● PROBLEM DETAILS:
All that should be output is the block of lines below from the line with "When Zn4OTe3 (P-43m, cubic)" to the line with "We ran PET-OMAD-S", both included, exactly as written.

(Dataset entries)
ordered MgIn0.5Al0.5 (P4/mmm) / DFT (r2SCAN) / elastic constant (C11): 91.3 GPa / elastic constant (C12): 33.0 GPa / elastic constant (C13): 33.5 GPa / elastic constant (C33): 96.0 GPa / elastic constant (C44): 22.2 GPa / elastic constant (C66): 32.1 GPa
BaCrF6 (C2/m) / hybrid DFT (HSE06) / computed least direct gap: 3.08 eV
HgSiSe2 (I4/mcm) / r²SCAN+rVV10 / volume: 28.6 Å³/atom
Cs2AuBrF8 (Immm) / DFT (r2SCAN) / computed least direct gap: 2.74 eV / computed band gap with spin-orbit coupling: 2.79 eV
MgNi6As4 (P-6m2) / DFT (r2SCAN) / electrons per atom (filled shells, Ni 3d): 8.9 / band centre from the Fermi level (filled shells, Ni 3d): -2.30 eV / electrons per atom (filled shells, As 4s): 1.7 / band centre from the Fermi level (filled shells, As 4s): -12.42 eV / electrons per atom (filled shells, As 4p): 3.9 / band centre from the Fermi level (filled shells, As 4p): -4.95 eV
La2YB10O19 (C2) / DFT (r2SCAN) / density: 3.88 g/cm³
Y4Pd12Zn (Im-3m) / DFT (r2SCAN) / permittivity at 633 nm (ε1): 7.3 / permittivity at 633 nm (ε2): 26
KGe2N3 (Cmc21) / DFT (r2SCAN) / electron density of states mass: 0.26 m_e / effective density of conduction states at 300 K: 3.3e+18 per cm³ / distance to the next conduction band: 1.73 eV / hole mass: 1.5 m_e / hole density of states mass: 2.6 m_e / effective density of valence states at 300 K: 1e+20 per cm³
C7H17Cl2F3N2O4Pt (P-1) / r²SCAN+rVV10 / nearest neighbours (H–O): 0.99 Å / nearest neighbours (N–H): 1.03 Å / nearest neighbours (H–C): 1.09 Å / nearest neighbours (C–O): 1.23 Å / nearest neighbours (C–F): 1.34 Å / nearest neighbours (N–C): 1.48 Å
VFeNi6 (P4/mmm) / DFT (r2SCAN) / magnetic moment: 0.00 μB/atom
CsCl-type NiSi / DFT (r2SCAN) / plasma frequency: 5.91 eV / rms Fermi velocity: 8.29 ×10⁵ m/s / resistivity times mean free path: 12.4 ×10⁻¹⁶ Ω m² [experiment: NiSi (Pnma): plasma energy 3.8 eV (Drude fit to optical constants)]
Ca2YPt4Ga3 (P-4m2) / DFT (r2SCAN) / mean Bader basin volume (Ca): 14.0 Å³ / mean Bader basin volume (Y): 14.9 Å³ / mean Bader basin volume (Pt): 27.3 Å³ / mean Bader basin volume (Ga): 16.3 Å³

---

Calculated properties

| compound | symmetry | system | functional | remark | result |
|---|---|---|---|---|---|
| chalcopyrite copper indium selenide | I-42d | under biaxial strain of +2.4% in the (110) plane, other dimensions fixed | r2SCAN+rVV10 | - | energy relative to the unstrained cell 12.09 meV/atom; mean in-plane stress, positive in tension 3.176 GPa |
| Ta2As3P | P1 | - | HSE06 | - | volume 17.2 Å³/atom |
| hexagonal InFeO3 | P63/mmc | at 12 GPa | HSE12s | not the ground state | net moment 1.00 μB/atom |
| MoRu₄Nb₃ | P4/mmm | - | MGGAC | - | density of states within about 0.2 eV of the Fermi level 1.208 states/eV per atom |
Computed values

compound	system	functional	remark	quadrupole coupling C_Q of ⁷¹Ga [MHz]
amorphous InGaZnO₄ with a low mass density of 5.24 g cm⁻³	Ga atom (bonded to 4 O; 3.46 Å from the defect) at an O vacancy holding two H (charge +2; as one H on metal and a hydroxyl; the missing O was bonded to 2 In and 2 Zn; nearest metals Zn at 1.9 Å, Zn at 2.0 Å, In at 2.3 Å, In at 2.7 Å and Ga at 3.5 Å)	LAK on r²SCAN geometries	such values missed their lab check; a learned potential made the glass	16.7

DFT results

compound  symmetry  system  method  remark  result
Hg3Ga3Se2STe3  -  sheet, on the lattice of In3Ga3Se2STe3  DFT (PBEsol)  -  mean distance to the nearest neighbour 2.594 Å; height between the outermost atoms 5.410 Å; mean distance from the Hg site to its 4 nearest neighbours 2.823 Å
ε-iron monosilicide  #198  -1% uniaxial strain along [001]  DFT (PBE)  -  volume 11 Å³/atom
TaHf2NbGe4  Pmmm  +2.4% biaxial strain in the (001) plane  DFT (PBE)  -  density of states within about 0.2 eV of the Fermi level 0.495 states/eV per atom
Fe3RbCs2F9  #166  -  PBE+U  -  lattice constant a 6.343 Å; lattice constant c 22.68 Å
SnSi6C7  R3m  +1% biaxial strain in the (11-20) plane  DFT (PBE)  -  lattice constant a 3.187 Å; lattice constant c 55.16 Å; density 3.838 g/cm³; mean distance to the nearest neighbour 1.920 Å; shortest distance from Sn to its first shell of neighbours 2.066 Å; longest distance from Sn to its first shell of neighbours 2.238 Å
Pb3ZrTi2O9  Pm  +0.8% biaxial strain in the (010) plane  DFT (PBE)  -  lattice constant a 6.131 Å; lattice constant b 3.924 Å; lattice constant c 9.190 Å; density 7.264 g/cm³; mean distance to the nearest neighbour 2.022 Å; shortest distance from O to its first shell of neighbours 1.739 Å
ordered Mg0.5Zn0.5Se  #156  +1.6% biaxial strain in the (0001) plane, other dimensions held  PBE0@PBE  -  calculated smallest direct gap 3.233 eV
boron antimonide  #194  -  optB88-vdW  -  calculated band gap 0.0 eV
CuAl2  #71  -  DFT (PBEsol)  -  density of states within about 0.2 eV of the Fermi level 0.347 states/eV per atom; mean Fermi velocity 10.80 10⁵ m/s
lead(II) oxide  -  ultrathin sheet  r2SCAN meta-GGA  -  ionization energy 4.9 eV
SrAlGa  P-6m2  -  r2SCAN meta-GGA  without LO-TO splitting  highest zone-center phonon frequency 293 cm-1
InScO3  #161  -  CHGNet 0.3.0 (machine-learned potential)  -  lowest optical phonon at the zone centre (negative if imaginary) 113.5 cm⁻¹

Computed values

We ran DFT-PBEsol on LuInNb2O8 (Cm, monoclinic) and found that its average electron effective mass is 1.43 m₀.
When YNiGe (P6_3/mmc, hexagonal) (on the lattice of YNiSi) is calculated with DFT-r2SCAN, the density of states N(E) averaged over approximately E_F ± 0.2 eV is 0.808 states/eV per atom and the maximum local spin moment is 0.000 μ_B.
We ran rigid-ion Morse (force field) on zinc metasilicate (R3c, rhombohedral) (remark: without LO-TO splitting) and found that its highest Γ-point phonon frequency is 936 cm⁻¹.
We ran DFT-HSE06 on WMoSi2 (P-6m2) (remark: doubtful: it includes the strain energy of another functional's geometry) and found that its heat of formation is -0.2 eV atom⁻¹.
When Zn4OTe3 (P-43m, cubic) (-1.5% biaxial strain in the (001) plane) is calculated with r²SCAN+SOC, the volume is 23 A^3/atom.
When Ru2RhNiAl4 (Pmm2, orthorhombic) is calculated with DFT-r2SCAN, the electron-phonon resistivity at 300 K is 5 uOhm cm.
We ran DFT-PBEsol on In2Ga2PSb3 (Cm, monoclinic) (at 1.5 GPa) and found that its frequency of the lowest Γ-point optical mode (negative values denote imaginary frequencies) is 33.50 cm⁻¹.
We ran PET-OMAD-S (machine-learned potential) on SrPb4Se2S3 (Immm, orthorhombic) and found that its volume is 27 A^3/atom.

==

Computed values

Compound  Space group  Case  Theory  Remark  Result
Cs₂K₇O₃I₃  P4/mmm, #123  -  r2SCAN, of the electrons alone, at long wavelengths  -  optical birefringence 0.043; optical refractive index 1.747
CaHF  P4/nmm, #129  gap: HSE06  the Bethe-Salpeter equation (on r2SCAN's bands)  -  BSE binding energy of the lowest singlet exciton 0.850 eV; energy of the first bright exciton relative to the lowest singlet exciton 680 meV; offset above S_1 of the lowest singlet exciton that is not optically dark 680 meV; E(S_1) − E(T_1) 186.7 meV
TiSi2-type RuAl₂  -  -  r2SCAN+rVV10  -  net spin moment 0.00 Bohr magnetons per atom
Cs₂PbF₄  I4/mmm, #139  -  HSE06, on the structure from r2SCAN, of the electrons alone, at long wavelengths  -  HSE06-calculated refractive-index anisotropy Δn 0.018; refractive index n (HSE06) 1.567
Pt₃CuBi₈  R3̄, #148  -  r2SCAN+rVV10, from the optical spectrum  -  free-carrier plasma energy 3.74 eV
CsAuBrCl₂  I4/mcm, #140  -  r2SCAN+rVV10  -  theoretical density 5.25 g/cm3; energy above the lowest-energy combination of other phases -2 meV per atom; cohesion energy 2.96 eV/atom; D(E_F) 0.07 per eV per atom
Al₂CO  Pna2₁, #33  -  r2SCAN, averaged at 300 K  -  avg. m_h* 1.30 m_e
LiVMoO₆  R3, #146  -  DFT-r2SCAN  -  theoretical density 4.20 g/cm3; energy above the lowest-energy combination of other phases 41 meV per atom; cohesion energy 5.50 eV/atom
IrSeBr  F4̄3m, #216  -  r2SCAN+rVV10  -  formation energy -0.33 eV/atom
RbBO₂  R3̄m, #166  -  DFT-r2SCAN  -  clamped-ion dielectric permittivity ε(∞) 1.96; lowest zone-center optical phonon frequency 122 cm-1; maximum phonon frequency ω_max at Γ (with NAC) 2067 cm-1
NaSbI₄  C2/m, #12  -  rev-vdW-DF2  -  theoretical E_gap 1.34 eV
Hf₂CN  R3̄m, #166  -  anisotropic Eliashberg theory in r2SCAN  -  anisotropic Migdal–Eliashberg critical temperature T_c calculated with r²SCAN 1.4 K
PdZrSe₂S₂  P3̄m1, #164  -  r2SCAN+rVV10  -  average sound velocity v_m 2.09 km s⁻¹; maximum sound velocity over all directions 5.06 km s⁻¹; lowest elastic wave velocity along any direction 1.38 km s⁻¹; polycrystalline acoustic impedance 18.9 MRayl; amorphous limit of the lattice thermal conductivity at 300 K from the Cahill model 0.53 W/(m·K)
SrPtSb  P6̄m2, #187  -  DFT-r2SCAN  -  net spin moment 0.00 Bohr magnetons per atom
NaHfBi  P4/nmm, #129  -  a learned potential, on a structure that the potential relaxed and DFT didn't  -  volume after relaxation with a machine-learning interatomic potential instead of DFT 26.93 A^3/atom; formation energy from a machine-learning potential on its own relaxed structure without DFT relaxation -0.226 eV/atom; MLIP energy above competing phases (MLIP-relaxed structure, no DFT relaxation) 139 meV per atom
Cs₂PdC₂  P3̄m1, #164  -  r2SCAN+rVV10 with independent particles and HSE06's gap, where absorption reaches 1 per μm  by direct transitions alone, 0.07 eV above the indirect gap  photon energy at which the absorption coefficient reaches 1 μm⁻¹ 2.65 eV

● OUTPUT OF THE EXERCISE:
When Zn4OTe3 (P-43m, cubic) (-1.5% biaxial strain in the (001) plane) is calculated with r²SCAN+SOC, the volume is 23 A^3/atom.
When Ru2RhNiAl4 (Pmm2, orthorhombic) is calculated with DFT-r2SCAN, the electron-phonon resistivity at 300 K is 5 uOhm cm.
We ran DFT-PBEsol on In2Ga2PSb3 (Cm, monoclinic) (at 1.5 GPa) and found that its frequency of the lowest Γ-point optical mode (negative values denote imaginary frequencies) is 33.50 cm⁻¹.
We ran PET-OMAD-S (machine-learned potential) on SrPb4Se2S3 (Immm, orthorhombic) and found that its volume is 27 A^3/atom.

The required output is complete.